3.3.3 Type and Object Extension Declarations

As described in section 2.1.3, objects can be extended with new inheritance relations after they have been defined. In a similar fashion, types can be extended with new subtyping relations using type extension declarations of the following form:

type_ext_decl	::=	"extend" "type" named_type {type_relation} ";"

The syntax of object extension declarations is extended to support augmenting either just an object representation or both an representation and a type:

obj_ext_decl	::=	"extend" extend_kind named_object
		    {relation} [field_inits] ";"
extend_kind	::=	"representation"	extend representation
	|	["object"]	extend both type and representation

If the extension uses the representation keyword, then the named representation is extended with the appropriate inheritance and conformance relations. Otherwise, both the representation and the type that are named by the extension are updated. A declaration of the form

extend object name inherits namei1, namei2, ..., namein
                       subtypes names1, names2, ..., namesm
                       isa nameb1, nameb2, ..., namebk ;

is syntactic sugar for the following two declarations:

extend type name 				subtypes names1, names2, ..., namesm,
							           typeof(nameb1), typeof(nameb2), ..., typeof(namebk) ;
extend representation name
				inherits namei1, namei2, ..., namein, nameb1, nameb2, ..., namebk
				subtypes name ;

It is an error if there does not exist both a representation and a type with the corresponding name.

Allowing types to be extended externally to have additional supertypes allows third-parties to integrate separately-developed libraries without modifying the separate libraries directly [Hölzle 93].

****************

## What to produce
List every name that stands directly to the left of the sign "::=" in the text on type and object extension declarations.

****************

[PBE+D3(BJ)] MoWSe2Te2 (P-6m2), +1.5% biaxial strain parallel to (0001) (remark: doubtful): hole mass (harmonic mean over directions) = 0.868 m_e
[revPBE] SnSi3O8 (R3m): hole mass (harmonic mean over directions) = 2.035 m_e
[rVV10] AlB3N4 (C2/m), +0.5% biaxial strain in the (001) plane (remark: doubtful): hole mass (harmonic mean over directions) = 1.671 m_e
[r²SCAN+rVV10] SnZnO2 (P4mm) (remark: doubtful): hole mass (harmonic mean over directions) = 1.823 m_e
[r²SCAN] GeTe (germanium telluride), 2D sheet: hole mass (harmonic mean over directions) = 0.151 m_e
[GGA-PBE] AgCu7O4 (silver copper oxide) (C2/m), +4.5% biaxial (001) strain at constant perpendicular cell length: hole mass (harmonic mean over directions) = 0.831 m_e, energy relative to the unstrained cell = 30.67 meV/atom, mean in-plane stress, positive in tension = 6.993 GPa
[GLLB-SC] K2SeBr6 (potassium hexabromoselenate) (Fm-3m) (remark: doubtful): hole mass (harmonic mean over directions) = 1.880 m_e
[GGA-PBEsol] LuBiAl2O6 (lutetium bismuth aluminum oxide) (P4/mmm) (remark: doubtful): hole mass (harmonic mean over directions) = 1.001 m_e
[GGA-PBEsol] Sr2AlBiO6 (strontium aluminum bismuth oxide) (Fm-3m), P = 9 GPa (remark: doubtful): hole mass (harmonic mean over directions) = 0.893 m_e
[LDA] LiCaP (P-62m), +1% biaxial strain in the (0001) plane: hole mass (harmonic mean over directions) = 0.309 m_e
[GGA-PBE] RuMoSr2Ba2O8 (Amm2), +2% biaxial (001) strain at constant perpendicular cell length (remark: doubtful: the gap is so narrow that the bands may be inverted): hole mass (harmonic mean over directions) = 2.103 m_e
[TASK] WMoSe4 (P-6m2), +1.6% biaxial strain in the (0001) plane, other dimensions held: hole mass (harmonic mean over directions) = 0.730 m_e
[GGA-PBEsol] fluorite-type tin dioxide, constrained to the ZrO2 lattice (remark: doubtful: the gap is so narrow that the bands may be inverted): hole mass (harmonic mean over directions) = 1.046 m_e
[PBE+D3] SnZn2GeN4 (Pc): hole mass (harmonic mean over directions) = 0.306 m_e
[r²SCAN+D3(BJ)] ordered SnS1.5Se0.5 (Pmc2_1), +2.4% strain applied along the [010] axis (remark: doubtful): hole mass (harmonic mean over directions) = 0.686 m_e
[GGA-PBE] Y4InN5 (R-3m), on the lattice of Sc4InN5: hole mass (harmonic mean over directions) = 0.412 m_e
[LDA (VWN)] Pb2SSe, sheet (remark: doubtful): hole mass (harmonic mean over directions) = 0.155 m_e
[GGA-PBE] WN2 (tungsten dinitride) (Fd-3m), +4.5% strain applied along the [001] axis (remark: doubtful): hole mass (harmonic mean over directions) = 0.214 m_e
[LDA] YScInN3 (yttrium scandium indium nitride) (Cm), shear strain of +1.5% between the [001] and [010] directions: hole mass (harmonic mean over directions) = 0.457 m_e
[GGA-PBEsol] HfSr2GeO6 (Fm-3m), constrained to the Sr2HfSnO6 lattice (remark: doubtful): hole mass (harmonic mean over directions) = 1.229 m_e
[r²SCAN+D3(BJ)] In4Se3S (R3m): hole mass (harmonic mean over directions) = 0.179 m_e
[rev-vdW-DF2] Sr3SnI8 (strontium tin iodide) (P3m1) (remark: doubtful): hole mass (harmonic mean over directions) = 4.073 m_e
[GLLB-SC] BaSnTe2 (barium tin telluride) (R-3m) (remark: doubtful): hole mass (harmonic mean over directions) = 0.379 m_e
[GGA-PBEsol] Li2CaSiO4 (lithium calcium silicate) (P3_121), under uniaxial strain of +2.4% in the [0001] direction, other dimensions fixed (remark: doubtful): hole mass (harmonic mean over directions) = 4.360 m_e
[GLLB-SC] ScSbSeSTe, 2D sheet: hole mass (harmonic mean over directions) = 0.559 m_e
[rVV10] MgGe2ZrO5 (P3m1), +1.5% biaxial strain parallel to (0001): hole mass (harmonic mean over directions) = 4.441 m_e, energy relative to the unstrained cell = 5.037 meV/atom, mean in-plane stress, positive in tension = 3.434 GPa
[r²SCAN+D3(BJ)] Ga5Al3Se8 (P3m1): hole mass (harmonic mean over directions) = 0.426 m_e
[mBJ] TiSi2GeO8 (P-1): hole mass (harmonic mean over directions) = 1.727 m_e
[PBEsol+D3(BJ)] KInSe2 (potassium indium selenide) (I-42d), +2% biaxial (001) strain at constant perpendicular cell length: hole mass (harmonic mean over directions) = 0.633 m_e
[GGA-PBEsol] monoclinic hafnia, +1% biaxial strain parallel to (010) (remark: doubtful): hole mass (harmonic mean over directions) = 2.374 m_e
[GGA-PBE] ordered Sn0.5Si0.5O2 (C2), -1.5% biaxial strain parallel to (100): hole mass (harmonic mean over directions) = 2.144 m_e, energy relative to the unstrained cell = 1.755 meV/atom, mean in-plane stress, positive in tension = -0.784 GPa
[PBEsol+D3] ordered Mg0.25Zn0.75O (Pm), +1.5% biaxial strain parallel to (010): hole mass (harmonic mean over directions) = 0.623 m_e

Crystal & Symmetry & Case & Functional & Remark & Result \\
\hline
LaTi2Ga2 & I4/mmm & - & PBEsol+SOC & - & density of states within about 0.2 eV of the Fermi level 1.085 states/eV per atom; largest spin moment on one atom 0.633 μB; largest orbital moment on one atom, in size 0.015 μB \\
SnGe5Si2 & Pmm2 & - & GFN1-xTB (tight binding) & - & density of states within about 0.2 eV of the Fermi level 0.030 states/eV per atom \\
CaAgCu4 & F-43m & - & DFT (PBEsol) & - & density of states within about 0.2 eV of the Fermi level 0.495 states/eV per atom; shear modulus (Hill average) 36.76 GPa; Young's modulus (Hill average) 98.73 GPa; elastic constant C11 149.7 GPa; elastic constant C12 82.40 GPa; elastic constant C44 38.98 GPa \\
TaW2Mo & Pm & - & r2SCAN+SOC & - & density of states within about 0.2 eV of the Fermi level 0.356 states/eV per atom; mean Fermi velocity 7.289 10⁵ m/s \\
TaWSi2 & Amm2 & - & DFT (LDA) & - & density of states within about 0.2 eV of the Fermi level 0.564 states/eV per atom; mean Fermi velocity 3.555 10⁵ m/s \\
Pd5SnSe2 & I4/mmm & - & rev-vdW-DF2 & - & density of states within about 0.2 eV of the Fermi level 0.410 states/eV per atom \\
RuCuTi2 & Fm-3m & same cell size and shape as RuCuAl2 & DFT (PBEsol) & - & density of states within about 0.2 eV of the Fermi level 0.735 states/eV per atom; mean Fermi velocity 3.561 10⁵ m/s \\
BaHfRuAs2 & I-4m2 & same cell size and shape as BaTaRuAs2 & DFT (PBEsol) & - & density of states within about 0.2 eV of the Fermi level 0.516 states/eV per atom; Drude plasma energy (mean over directions) 3.454 eV; Drude plasma energy (in the basal plane) 4.038 eV; Drude plasma energy (along c) 1.780 eV; resistivity times mean free path, ρλ (mean over directions) 19.14 10⁻¹⁶ Ω m²; resistivity times mean free path, ρλ (in the basal plane) 14.19 10⁻¹⁶ Ω m² \\
V3Nb3Pt2 & Pmm2 & same cell size and shape as Ta3Nb3Pt2 & DFT (PBEsol) & - & density of states within about 0.2 eV of the Fermi level 1.455 states/eV per atom; spin polarisation near the Fermi level 17.65 %; largest spin moment on one atom 0.364 μB \\
SrMg2InSn & I4mm & - & hybrid DFT (HSE06) & - & density of states within about 0.2 eV of the Fermi level 0.217 states/eV per atom \\
MoPdNi2Ge2 & P4mm & -1.5% strain along [001], no Poisson relaxation & DFT (PBEsol) & - & density of states within about 0.2 eV of the Fermi level 0.817 states/eV per atom; energy relative to the unstrained cell 3.014 meV/atom; uniaxial stress, positive in tension -4.997 GPa \\
Ge3C & P-4m2 & - & r2SCAN+SOC & - & density of states within about 0.2 eV of the Fermi level 0.057 states/eV per atom \\
Ti2SSe2Te & P3m1 & - & LDA (VWN) & - & density of states within about 0.2 eV of the Fermi level 0.380 states/eV per atom \\
SrAg2GaSn & Imm2 & - & DFT (PBEsol) & - & density of states within about 0.2 eV of the Fermi level 0.480 states/eV per atom; shear modulus (Hill average) 23.37 GPa; Young's modulus (Hill average) 62.34 GPa; Drude plasma energy (mean over directions) 4.925 eV; resistivity times mean free path, ρλ (mean over directions) 14.53 10⁻¹⁶ Ω m²; Poisson's ratio (Hill average) 0.334 \\
Y2NBi & P4/nmm & +2% biaxial strain in the (110) plane, other dimensions held & r2SCAN+SOC & - & density of states within about 0.2 eV of the Fermi level 0.066 states/eV per atom; energy relative to the unstrained cell 10.48 meV/atom; mean in-plane stress, positive in tension 3.400 GPa \\
WNbC2 & Pmm2 & - & DFT (PBEsol) & - & density of states within about 0.2 eV of the Fermi level 0.617 states/eV per atom; mean Fermi velocity 3.685 10⁵ m/s \\
LiIrBi2O6 & R3 & -2.4% biaxial strain in the (11-20) plane & optB86b-vdW & - & density of states within about 0.2 eV of the Fermi level 0.474 states/eV per atom \\
Zr2SnAsTe2 & P-4m2 & - & vdW-DF-cx & - & density of states within about 0.2 eV of the Fermi level 0.377 states/eV per atom \\
NbSi & P2_13 & - & hybrid DFT (HSE06) & - & density of states within about 0.2 eV of the Fermi level 0.278 states/eV per atom \\
WSTe & P-3m1 & - & optB88-vdW & - & density of states within about 0.2 eV of the Fermi level 0.363 states/eV per atom \\
Sr2Cu3O5 & Cmmm & - & r2SCAN+rVV10 & - & density of states within about 0.2 eV of the Fermi level 0.308 states/eV per atom \\
Mo6AgNi & Pm-3 & - & MS1 & doubtful & density of states within about 0.2 eV of the Fermi level 0.886 states/eV per atom \\
Ti2GeAsTe2 & P-4m2 & - & SCAN+rVV10 & - & density of states within about 0.2 eV of the Fermi level 0.333 states/eV per atom \\
La2PtTe & R-3m & - & DFT (r2SCAN) & - & density of states within about 0.2 eV of the Fermi level 0.553 states/eV per atom; mean Fermi velocity 2.856 10⁵ m/s \\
First-principles data

InGa2Al2N5 (space group R3m), Cu_i×, 30-atom simulation cell, with respect to the elemental phases
functional: DFT-PBEsol
defect formation energy: 4.2 eV

LaTe3 (space group Cmcm), atomically thin sheet, thickness 1 layer
functional: vdW-DF-C09
remark: doubtful
cleaving energy: 0.6 J/m2

α-quartz SiO2 (space group P3121), (0001) surface, 9.1 Å film
functional: PBE0@PBE
conduction band minimum below the vacuum level: 3.7 eV
expt.: SiO2 (phase not stated): electron affinity 0.9 eV

C15 CaAl2, Ca_Al×, supercell of 24 atoms, under aluminum-rich conditions
functional: DFT-r2SCAN
remark: doubtful: it includes the strain energy of another functional's geometry
defect formation energy: 2.8 eV

(11-20) MoWN2 surface (space group P-6m2), film thickness 7.1 Å
functional: DFT-r2SCAN
mean density of states in a window of roughly ±0.2 eV centred on EF: 0.531 states/eV per atom

Bi2STe2, sheet
functional: revPBE+D3(BJ)
valence band maximum below the vacuum level: 5.3 eV

NaCl-type InTe
functional: revPBE+D3(BJ)
V/N: 29 Å^3/atom
expt.: volume 29.22 Å³/atom (diffraction)

Ti3CN2 (space group P-3m1)
functional: PET-MAD-S 1.6 (machine-learned potential)
E_f: -1.7 eV atom⁻¹

In2Al5AsSb6 (space group P1), Ga substituting for Al (site 4 of 5), 1 in 10
functional: DFT-PBE
remark: doubtful: it includes the strain energy of another functional's geometry
substitution energy E_sub: 0.0 eV

(110) rutile SnO2 surface (space group P42/mnm), film thickness 6.8 Å
functional: TPSS
remark: doubtful: it includes the strain energy of another functional's geometry
surface energy per unit area: 1.0 J/m2

Sr2SeS (space group P4/mmm)
functional: r²SCAN+D3(BJ)
theoretical VBM–CBM gap: 2.7 eV

Co3Pd (space group Pmmm)
functional: MACE-MPA-0 (machine-learned potential)
V/N: 12 Å^3/atom

CdSn2Te3 (space group P-3m1), (10-10) surface, 15.5 Å film
functional: WC
theoretical VBM–CBM gap: 0.3 eV

WMoO6 (space group P4mm), Ta_Mo, 1 out of 4
functional: PW91
remark: doubtful: it includes the strain energy of another functional's geometry
substitution energy E_sub: -1.3 eV

(11-20) CuPt-ordered GaInAs2 surface (space group R3m), film thickness 4.2 Å
functional: optB88-vdW
valence band maximum below the vacuum level: 5.3 eV

In2GaAsP2 (space group Cc)
functional: AM05
remark: doubtful: it includes the strain energy of another functional's geometry
E_f: -0.3 eV atom⁻¹

GeSb (space group Fm-3m)
functional: optB88-vdW
remark: doubtful: it includes the strain energy of another functional's geometry
E_f: 0.2 eV atom⁻¹

Mg2ZnSi3N6 (space group Cm)
functional: DFT-PBE
theoretical VBM–CBM gap: 1.2 eV

CoNiAs2 (space group Pnnm)
functional: DFT-PBEsol
V/N: 14 Å^3/atom

Mg2SnO2Se2 (space group Cm)
functional: DFT-PBEsol
E_f: -1.4 eV atom⁻¹

(110) ZrSnSe4 surface (space group Imma), film thickness 10.9 Å
functional: DFT-PBE
valence band maximum below the vacuum level: 5.9 eV

MnMoO4 (space group P2/c), Li_i×, 24-atom simulation cell
functional: DFT-r2SCAN
remark: not the ground state
net spin magnetization integrated over the cell: 11.01 μB
maximum atom-resolved spin moment: 2.472 μB

MoReS2Se2 (space group P1), P_S (site 4 of 4), 1 out of 8
functional: r²SCAN+rVV10
mean density of states in a window of roughly ±0.4 eV centred on EF: 0.317 states/eV per atom

Rh3Si2 (space group P-3m1), Pt substituting for Rh (12-fold site), 1 in 18
functional: DFT-r2SCAN
substitution energy E_sub: 0.2 eV

Cd5SeTe4 (space group Cm)
functional: HSE06@PBE
theoretical max. energy gap near EF: 1.036 eV
theoretical occupied-unoccupied gap: 1.036 eV
expt.: Cd5SeTe4 (alloy, F-43m): band gap 1.43 eV (photoluminescence)

Cu, N_i×, 27-atom simulation cell
functional: DFT-PBEsol
mean density of states in a window of roughly ±0.4 eV centred on EF: 0.312 states/eV per atom

BaAl2 (space group Fd-3m), neutral Ba vacancy, 24-atom cell, Al-rich
functional: DFT-r2SCAN
defect formation energy: 1.4 eV

CuPt-ordered Ga2AsSb, Sb_Ga× (next to 3 As and 1 Sb), 28-atom simulation cell, with respect to the elemental phases
functional: PBE+D3(BJ)
remark: doubtful: it includes the strain energy of another functional's geometry
defect formation energy: 1.5 eV

(110) CrB4 surface (space group Immm), film thickness 4.9 Å
functional: DFT-PBEsol
remark: doubtful
mean density of states in a window of roughly ±0.2 eV centred on EF: 0.507 states/eV per atom

InAl2As3 (space group P3m1), In_i×, 54-atom simulation cell, with respect to the elemental phases
functional: DFT (LDA)
remark: doubtful: it includes the strain energy of another functional's geometry
defect formation energy: 3.0 eV

LiMg6MnO8 (space group P4/mmm), Cl_O (next to 6 Mg), 1 out of 16
functional: DFT-r2SCAN
remark: doubtful: it includes the strain energy of another functional's geometry
substitution energy E_sub: 4.6 eV

bcc Fe, C_i×, 32-atom simulation cell, with respect to the elemental phases
functional: PET-OMat-S (machine-learned potential)
defect formation energy: 0.8 eV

****************

## Written response
type_ext_decl, obj_ext_decl and extend_kind.